Venue: Cultural Center Banski Dvor, Banja Luka, Bosnia and Herzegovina
Curator: Isidora Banjac

Photo credit: Borislav Brezo

On view: November 6–24, 2024

Text by curator Isidora Banjac
 

The period of adolescence, marked by identity crises, anxiety, and uncertainty, serves as the starting point from which artist Maja Šarenac constructs the narrative and concept of the exhibition In the Right Place. Drawing from her own experience of facing insecurity, anxiety, questions of personal position in the world, and ambition, Maja builds a story of searching, conflict, and overcoming, which ultimately leads her, after periods of turbulence, to her "own place."
 

Maja found inspiration and a framework for contemplating and exploring these questions in Butoh and Sumo culture. The series of works titled Butoh, created between 2019 and 2022, includes drawings, prints, and performances. As the name suggests, the series was influenced by Butoh, a Japanese avant-garde dance style that emerged in the late 1950s. Butoh dance combines expressionistic, often grotesque body movements, often performed in silence. Here, the body is used as a medium to express an inner state, where movement reveals and expresses what is hidden inside.

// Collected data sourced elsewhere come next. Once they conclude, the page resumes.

O 10.288 6.641 16.636
Al 9.942 3.563 16.769
Al 3.168 1.494 16.855
O 4.651 2.668 16.904
O 0.338 4.356 16.862
Al 3.43 6.732 16.973
O 6.326 0.071 17.052
Al 9.439 0.162 17.08
O 11.092 9.724 17.204
O 7.274 2.738 17.352
O 4.541 5.359 17.452
O 8.688 8.787 17.648
Al 5.019 9.113 17.621
O 1.718 6.812 17.725
O 3.923 0.052 17.844
Al 7.415 4.575 17.913
Al 0.168 5.905 17.985
O 7.195 6.583 17.977
O 9.182 4.427 18.142
Al 7.018 1.251 18.227
O 2.151 1.611 18.427
O 3.876 7.875 18.407
O 8.67 0.723 18.617
O 2.77 4.164 18.881
Al 7.583 8.084 18.863
Al 11.107 9.038 18.868
Al 4.495 4.507 19.04
Al 1.316 3.054 19.114
O 10.678 7.315 19.124
Al 2.354 7.653 19.149
O 6.138 9.104 19.137
Al 2.829 0.15 19.198
O 6.251 4.176 19.229
O 1.634 9.25 19.307
O 10.859 2.383 19.368
O 0.375 4.75 19.399
Al 9.958 3.947 19.74
O 6.277 1.474 19.912
Al 9.674 1.261 20.087
O 10.384 9.953 20.204
O 8.632 2.777 20.31
Al 5.722 10.255 20.446
Al 6.957 3.135 20.515
O 2.17 6.648 20.497
O 8.145 7.728 20.491
Al 9.794 6.962 20.644
Al 2.323 4.813 20.685
O 3.915 10.312 20.659
O 4.187 4.74 20.79
O 1.76 3.048 20.885
O 9.468 5.231 20.904
O 6.868 4.383 21.805
O 11.024 7.626 21.779
O 6.637 9.655 21.841
O 1.377 0.174 22.042
O 10.13 1.187 21.984
Al 10.872 9.943 21.971
Al 5.278 5.088 22.114
Al 7.096 7.787 22.118
Al 1.643 1.98 22.222
O 5.45 6.849 22.153
Al 1.597 7.1 22.155
Al 3.135 10.121 22.343
O 1.832 5.278 22.381
Al 8.639 4.944 22.496
O 2.926 8.281 22.545
O 3.298 1.587 22.736
O 8.467 6.788 22.789
O 8.767 3.312 23.134
Al 10.108 2.28 23.384
Al 4.572 7.929 23.416
O 0.668 2.786 23.514
O 4.625 4.182 23.518
O 10.159 9.226 23.451
O 10.295 5.324 23.605
Al 10.218 7.363 23.559
O 4.511 9.818 23.584
Al 6.357 10.168 23.614
O 6.121 1.58 23.652
Al 4.551 2.405 23.685
Al 0.839 5.081 23.784
O 6.387 8.254 23.818
O 0.868 6.992 23.93

A reaction's end (Al50HO138Zn64, charge +1), relaxed in r2SCAN:
253
Lattice="11.2082 0 0 0 10.4233 0 0 0 24.4161" pbc="T T T"
Zn 7.511 2.716 0.249
O 3.929 7.174 0.518
O 9.68 1.745 0.595
Zn 3.817 5.174 0.613
O 7.555 10.064 0.599
Zn 9.549 10.214 0.597
O 7.539 4.617 0.716
Zn 1.854 2.629 0.797
O 1.858 4.629 0.76
Zn 1.974 7.923 0.774
Zn 7.627 7.941 0.815
O 1.988 9.822 0.826
Zn 3.733 0.085 0.934
O 3.773 2.094 0.853
Zn 9.297 5.254 0.937
O 9.461 7.288 0.852
O 6.714 2.094 2.204
Zn 4.81 7.821 2.246
Zn 6.723 0.139 2.304
Zn 10.336 2.534 2.26
O 4.717 4.663 2.289
Zn 6.623 5.221 2.255
O 4.869 9.809 2.344
O 1.03 1.979 2.4
Zn 4.873 2.696 2.396
O 10.398 4.532 2.379
O 1.111 7.191 2.444
O 6.668 7.219 2.361
Zn 10.468 7.827 2.437
O 10.371 9.783 2.36
Zn 1.021 10.414 2.363
Zn 1.026 5.239 2.466
O 9.471 1.978 3.944
Zn 7.611 2.636 3.853
O 7.58 4.609 3.922
Zn 3.857 5.242 3.946
O 3.896 7.219 3.907
O 7.606 9.808 3.917
Zn 9.475 0.001 3.972
O 3.898 1.98 3.955
Zn 2.019 2.583 3.986
O 2.011 4.564 4.012
Zn 9.454 5.183 3.994
O 9.476 7.166 4.02
Zn 7.616 7.826 3.952
Zn 2.03 7.851 4.029
O 2.019 9.82 4.001
Zn 3.894 10.42 3.953
Zn 6.705 0.004 5.547
O 6.715 1.982 5.529
Zn 10.428 2.58 5.55
Zn 6.675 5.201 5.529
Zn 4.822 7.819 5.529
O 1.09 1.964 5.617
Zn 4.841 2.597 5.561
O 4.81 4.579 5.553
O 10.421 4.561 5.6
Zn 1.079 5.188 5.624
O 1.091 7.17 5.642
O 6.686 7.183 5.596
Zn 10.43 7.796 5.609
O 4.843 9.789 5.564
O 10.416 9.775 5.601
Zn 1.079 10.41 5.609
Zn 7.66 2.59 7.136
Zn 7.653 7.797 7.149
O 9.519 1.945 7.199
O 3.922 1.953 7.187
Zn 2.045 2.569 7.224
O 2.032 4.55 7.231
O 7.632 4.583 7.153
Zn 3.884 5.179 7.169
Zn 9.521 5.161 7.233
O 3.921 7.162 7.176
O 9.478 7.151 7.248
Zn 2.04 7.789 7.244
O 7.639 9.742 7.175
O 2.042 9.764 7.213
Zn 3.906 10.398 7.17
Zn 9.513 10.391 7.238
H 6.617 7.083 8.649
Zn 6.705 5.199 8.733
O 6.76 1.942 8.783
Zn 10.48 2.531 8.81
Zn 4.895 2.585 8.768
O 10.455 4.513 8.841
O 4.863 4.577 8.791
Zn 4.87 7.764 8.761
Zn 10.481 7.775 8.822
O 4.892 9.713 8.755
Zn 1.109 10.385 8.832
Zn 6.741 10.393 8.802
O 1.149 1.94 8.873
Zn 1.115 5.137 8.868
O 1.133 7.125 8.879
O 10.45 9.745 8.86
O 7.653 4.562 10.29
Zn 3.909 10.381 10.34
O 4.002 1.94 10.382
O 9.581 1.859 10.445
Zn 7.73 2.553 10.37
Zn 3.923 5.132 10.43
O 4.015 7.119 10.389
O 9.565 7.074 10.423
O 2.066 9.706 10.393
O 7.689 9.696 10.367
Zn 2.125 2.538 10.489
O 2.062 4.533 10.478
Zn 9.555 5.071 10.503
Zn 2.119 7.745 10.457
Zn 9.592 10.297 10.563
Zn 7.865 7.855 10.822
O 4.927 9.731 11.885
O 6.806 1.847 12.026
Zn 10.661 2.364 12.018
Zn 6.808 5.077 12.008
O 1.329 1.778 12.144
Zn 4.896 2.494 12.062
O 10.549 4.344 12.067
O 4.916 4.515 12.067
Zn 10.52 7.592 12.1
Zn 4.874 7.754 12.061
Zn 1.221 10.233 12.144
Zn 6.794 10.258 12.128
Zn 1.181 5.076 12.216
O 1.255 7.14 12.223
O 10.548 9.58 12.193
O 6.733 7.062 12.264
O 8.041 4.12 13.09
O 8.116 9.205 13.105
O 9.224 6.489 13.162
O 2.688 9.396 13.202
O 9.315 1.517 13.403
O 3.756 1.603 13.371
Al 7.778 2.446 13.423
O 2.49 4.164 13.37
O 3.773 6.777 13.39
Al 4.171 10.319 13.485
Al 9.684 4.812 13.642
Al 4.023 5.02 13.58
Al 7.882 7.538 13.634
Al 2.305 7.749 13.588
Al 2.203 2.394 13.777
Al 9.6 9.922 13.899
O 0.572 2.872 14.347
O 0.208 5.546 14.349
O 5.614 9.988 14.367
O 11.104 0.244 14.603
Al 10.4 1.936 14.84
O 6.8 2.013 14.811
O 4.929 4.229 14.849
O 9.905 8.3 14.829
O 9.516 3.698 15.074
O 1.359 8.12 15.084
Al 11.147 7.066 15.172
Al 1.273 4.343 15.309
Al 6.797 0.285 15.382
O 7.5 7.307 15.351
O 8.552 10.375 15.486
O 2.441 0.376 15.697
O 2.523 2.986 15.749
O 2.73 5.55 15.706
Al 1 9.861 15.717
Al 6.168 3.225 15.952
Al 3.784 4.157 16.251
O 6.877 4.857 16.26
O 4.957 7.726 16.32
Al 8.956 7.768 16.3
Al 6.268 6.512 16.451
O 10.133 1.808 16.599
O 10.297 6.642 16.652
Al 9.963 3.565 16.789
Al 3.171 1.507 16.856
O 4.656 2.687 16.918
O 0.358 4.358 16.882
Al 3.428 6.752 16.982
O 6.324 0.084 17.054
Al 9.443 0.173 17.082
O 11.093 9.727 17.203
O 7.281 2.745 17.353
O 4.563 5.388 17.453
Al 5.019 9.128 17.63
O 1.721 6.83 17.733
O 8.698 8.803 17.676
O 3.926 0.068 17.85
Al 7.431 4.573 17.924
Al 0.179 5.911 17.999
O 7.201 6.594 18.004
Al 7.018 1.262 18.233
O 9.197 4.436 18.154
O 2.147 1.617 18.42
O 3.879 7.89 18.419
O 8.671 0.737 18.617
O 2.779 4.174 18.856
Al 7.582 8.1 18.881
Al 11.103 9.041 18.867
Al 4.503 4.514 19.037
Al 1.321 3.063 19.102
O 10.679 7.317 19.13
O 6.139 9.12 19.141
Al 2.826 0.162 19.199
O 6.258 4.181 19.232
Al 2.358 7.67 19.158
O 1.631 9.263 19.307
O 10.862 2.395 19.368
O 0.39 4.76 19.418
Al 9.965 3.956 19.755
O 6.278 1.485 19.917
Al 9.678 1.268 20.087
O 10.381 9.957 20.2
O 8.636 2.784 20.311
Al 6.961 3.141 20.523
O 2.171 6.657 20.497
O 8.146 7.74 20.504
Al 5.719 10.268 20.452
Al 2.316 4.822 20.673
Al 9.793 6.969 20.651
O 3.912 10.32 20.658
O 4.183 4.749 20.782
O 1.775 3.049 20.87
O 9.467 5.239 20.913
O 6.865 4.389 21.809
O 11.024 7.637 21.779
O 6.635 9.661 21.84
O 1.374 0.177 22.036
O 10.131 1.186 21.978
Al 10.871 9.939 21.968
Al 5.273 5.092 22.108
O 5.447 6.853 22.146
Al 7.093 7.792 22.12
Al 1.642 1.985 22.21
Al 1.594 7.101 22.156
Al 3.13 10.124 22.341
O 1.823 5.278 22.371
Al 8.635 4.948 22.51
O 2.921 8.285 22.542
O 3.293 1.588 22.73
O 8.465 6.796 22.795
O 8.768 3.305 23.119
Al 10.109 2.277 23.377
Al 4.567 7.932 23.409
O 0.666 2.794 23.5
O 4.616 4.181 23.507
O 10.161 9.228 23.453
O 6.117 1.583 23.639
O 10.289 5.323 23.602
Al 10.218 7.365 23.561
O 4.507 9.82 23.579
Al 6.354 10.171 23.61
Al 4.547 2.405 23.677
Al 0.832 5.072 23.774
O 6.379 8.257 23.814
O 0.865 6.987 23.926

A reaction's end (Al50HO138Zn64, charge +1), relaxed in r2SCAN:
253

In the concept of Butoh, Maja finds a framework within which she seeks her own inner being, examines her crises, desires, and needs, and tries to find herself.
 

Through dance, as well as drawing and printmaking, Maja explores issues of crisis that many can identify with, particularly regarding one's mid-twenties. On the brink of adulthood, faced with new circumstances and an unfamiliar reality, many of us may feel unprepared and confused, often unleashing a torrent of anxiety and insecurity. In this case, that state served as a trigger for the creative process, where Butoh became the main support for introspection and the attempt to find oneself and one's place. Through her drawings and prints, Maja depicts bodies with a noticeable absence of facial features, focusing instead on the body, movement, and the atmosphere of the scene. These works evoke feelings of discomfort, anxiety, and fear. The absence of facial depiction suggests a loss of identity, which, in line with Butoh, is meant to be rediscovered through bodily movement, ultimately leading to mental stability. This idea of liberation and personal growth through Butoh dance is even more apparent in video works, where the artist, by exposing herself and her body, choreographs her struggle and search for herself, her identity, and stability as her ultimate goal.
 

This search, which begins with drawing and then evolves into Butoh dance, or performance, takes a turn and reaches its conclusion in the series of paintings titled Sumo. The paintings in this series were created over the past year and are thematically and conceptually connected with the previous works. They are also inspired by Japanese culture. The traditional Japanese martial art of Sumo guides Maja further in exploring identity, but here it expands beyond the personal to include reflections on societal and cultural contexts.
 

In these small-format paintings, in contrast to the predominantly black and gray tones in the previous series (with dim or absent lighting in the video works), a vibrant color palette takes over as the defining feature. Depictions of Sumo wrestlers, kimonos, and audiences, either in detail or as wide-angle views, can be read as a specific narrative of struggle, rituals, discipline, and dedication. What was a symbolic and abstract story of crisis in Butoh becomes more concrete here, embodied in the Sumo wrestling ring. Just as Sumo culture represents an important part of Japanese tradition, cherishing values like strength, discipline, respect, and devotion, Maja finds resolution to her personal questions in these values, reaching her ultimate goal.
 

These works represent the culmination of the journey she began with the Butoh series, a final arrival to her place, which Maja has found in discipline, persistence, and dedication to her creative process and work. Although this exhibition is deeply personal, depicting the artist's interpretation and visualization of her own crisis, struggles, and insecurities, it can certainly serve as a guide and motivation for anyone who is in search of inner peace and their "own place."